Requirement: Set down word for word the lines that begin the entries and run through the line containing "0.371 states/eV per atom | - |". Give nothing further.

Supplied material:

DFT results

| Crystal | Space group | System | Method | Remark | Result | experiment |
|---|---|---|---|---|---|---|
| brookite TiO2 | Pbca | (010) surface, 4.6 Å film | BLYP | - | E_vac − E_VBM 7.8 eV | TiO2 (phase not stated): ionisation energy = 7.3 eV |
| Hf2TiO6 | P42/mnm | (001) surface, 18.7 Å film | LDA | - | E_vac − E_VBM 5.1 eV | - |
| monoclinic InGaAl2O6 | C2/c, no. 15 | (001)-oriented surface, 7.8 Å thin film | HSE | - | electron affinity (EA) 4.7 eV | - |
| rhombohedral Pd2AuSi4 | R-3m, no. 166 | Ge substitutional on Si (Ge_Si) (7-fold site), substitution level 1/28 | HSE | - | energy of substitution 0.2 eV | - |
| tetragonal ZrV2B2 | I4/mmm, no. 139 | - | LDA | - | density of states within about 0.2 eV of the Fermi energy 0.510 states/eV per atom | - |
| Ti2Nb3CN4 | P-6m2 | - | v2-sregTM | - | density of states within about 0.4 eV of the Fermi energy 0.483 states/eV per atom | - |
| Pb3SnSe4 | C2/m | (010) surface, 6.4 Å film | r²SCAN | - | mean nearest-neighbor separation 2.840 angstrom; extent of the slab's atomic coordinates along the surface normal 4.221 angstrom; shortest interatomic distance d_min 2.689 angstrom | - |
| orthorhombic La2Pt4PdGa3 | C222, no. 21 | - | HSE | - | density of states within about 0.4 eV of the Fermi energy 0.371 states/eV per atom | - |
| cubic perovskite SrSiO3 | - | Hf substitutional on Sr (Hf_Sr), substitution level 1/8 | HSE12s | doubtful: the moment doesn't fit the electron count, so bands are partly filled on this k-mesh | computed maximum bandgap in the neighbourhood of the Fermi energy 3.353 eV; computed ε(lowest unoccupied) − ε(highest occupied) 0.000 eV; total magnetization of the cell 1 μ_B; largest single-site spin moment (m_max) 0.085 μ_B | - |
| orthorhombic Ba3O | Cmme, no. 67 | (110)-oriented surface, 6.0 Å thin film | TM | - | density of states within about 0.2 eV of the Fermi energy 1.383 states/eV per atom | - |
| orthorhombic Cr2AlB2 | Cmmm, no. 65 | (100)-oriented surface, 8.7 Å thin film | GGA-PBEsol | - | density of states within about 0.2 eV of the Fermi energy 0.508 states/eV per atom; spin polarization ratio near the Fermi energy 40.78 %; largest single-site spin moment (m_max) 1.816 μ_B | - |
| tetragonal Zn3WN4 | I-42m, no. 121 | - | HSE | - | computed maximum bandgap in the neighbourhood of the Fermi energy 3.341 eV; computed ε(lowest unoccupied) − ε(highest occupied) 3.341 eV | Zn3WN4 (Pmn21): band gap = 4.0 eV (powder, diffuse reflectance) |
| monoclinic In10N2AsP5Sb2 | Pm, no. 6 | - | PET-OMAD-S (machine-learned potential) | - | G_VRH 23.12 GPa; Young's modulus (Voigt–Reuss–Hill average) 61.68 GPa; ω_max(Γ) of the simulation cell 496.5 cm-1; E_mix (ref. In5NAs3Sb and In5NP3Sb, both R3m) 1.590 meV atom⁻¹; Poisson's ratio (Voigt–Reuss–Hill average) 0.334; H_V (empirical estimate) 3.491 GPa | - |
| IrPt2CuAl8 | C222 | neutral Pt vacancy (next to 8 Al and 2 Ir), 36-atom cell, from the pure elements | r²SCAN | - | defect formation enthalpy ΔH_f 2.0 eV | - |
| tetragonal MnPdNiAu | I-4m2, no. 119 | Ag substitutional on Ni (Ag_Ni), substitution level 1/8 | AM05 | doubtful | total magnetization of the cell 0.501 μ_B | - |
| tetragonal SnGe4SiN8 | I-4, no. 82 | neutral Si on the Ge site (Si_Ge), 28 atoms/cell | HSE | - | computed maximum bandgap in the neighbourhood of the Fermi energy 3.238 eV; computed ε(lowest unoccupied) − ε(highest occupied) 3.238 eV | - |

Response to this task:
DFT results

| Crystal | Space group | System | Method | Remark | Result | experiment |
|---|---|---|---|---|---|---|
| brookite TiO2 | Pbca | (010) surface, 4.6 Å film | BLYP | - | E_vac − E_VBM 7.8 eV | TiO2 (phase not stated): ionisation energy = 7.3 eV |
| Hf2TiO6 | P42/mnm | (001) surface, 18.7 Å film | LDA | - | E_vac − E_VBM 5.1 eV | - |
| monoclinic InGaAl2O6 | C2/c, no. 15 | (001)-oriented surface, 7.8 Å thin film | HSE | - | electron affinity (EA) 4.7 eV | - |
| rhombohedral Pd2AuSi4 | R-3m, no. 166 | Ge substitutional on Si (Ge_Si) (7-fold site), substitution level 1/28 | HSE | - | energy of substitution 0.2 eV | - |
| tetragonal ZrV2B2 | I4/mmm, no. 139 | - | LDA | - | density of states within about 0.2 eV of the Fermi energy 0.510 states/eV per atom | - |
| Ti2Nb3CN4 | P-6m2 | - | v2-sregTM | - | density of states within about 0.4 eV of the Fermi energy 0.483 states/eV per atom | - |
| Pb3SnSe4 | C2/m | (010) surface, 6.4 Å film | r²SCAN | - | mean nearest-neighbor separation 2.840 angstrom; extent of the slab's atomic coordinates along the surface normal 4.221 angstrom; shortest interatomic distance d_min 2.689 angstrom | - |
| orthorhombic La2Pt4PdGa3 | C222, no. 21 | - | HSE | - | density of states within about 0.4 eV of the Fermi energy 0.371 states/eV per atom | - |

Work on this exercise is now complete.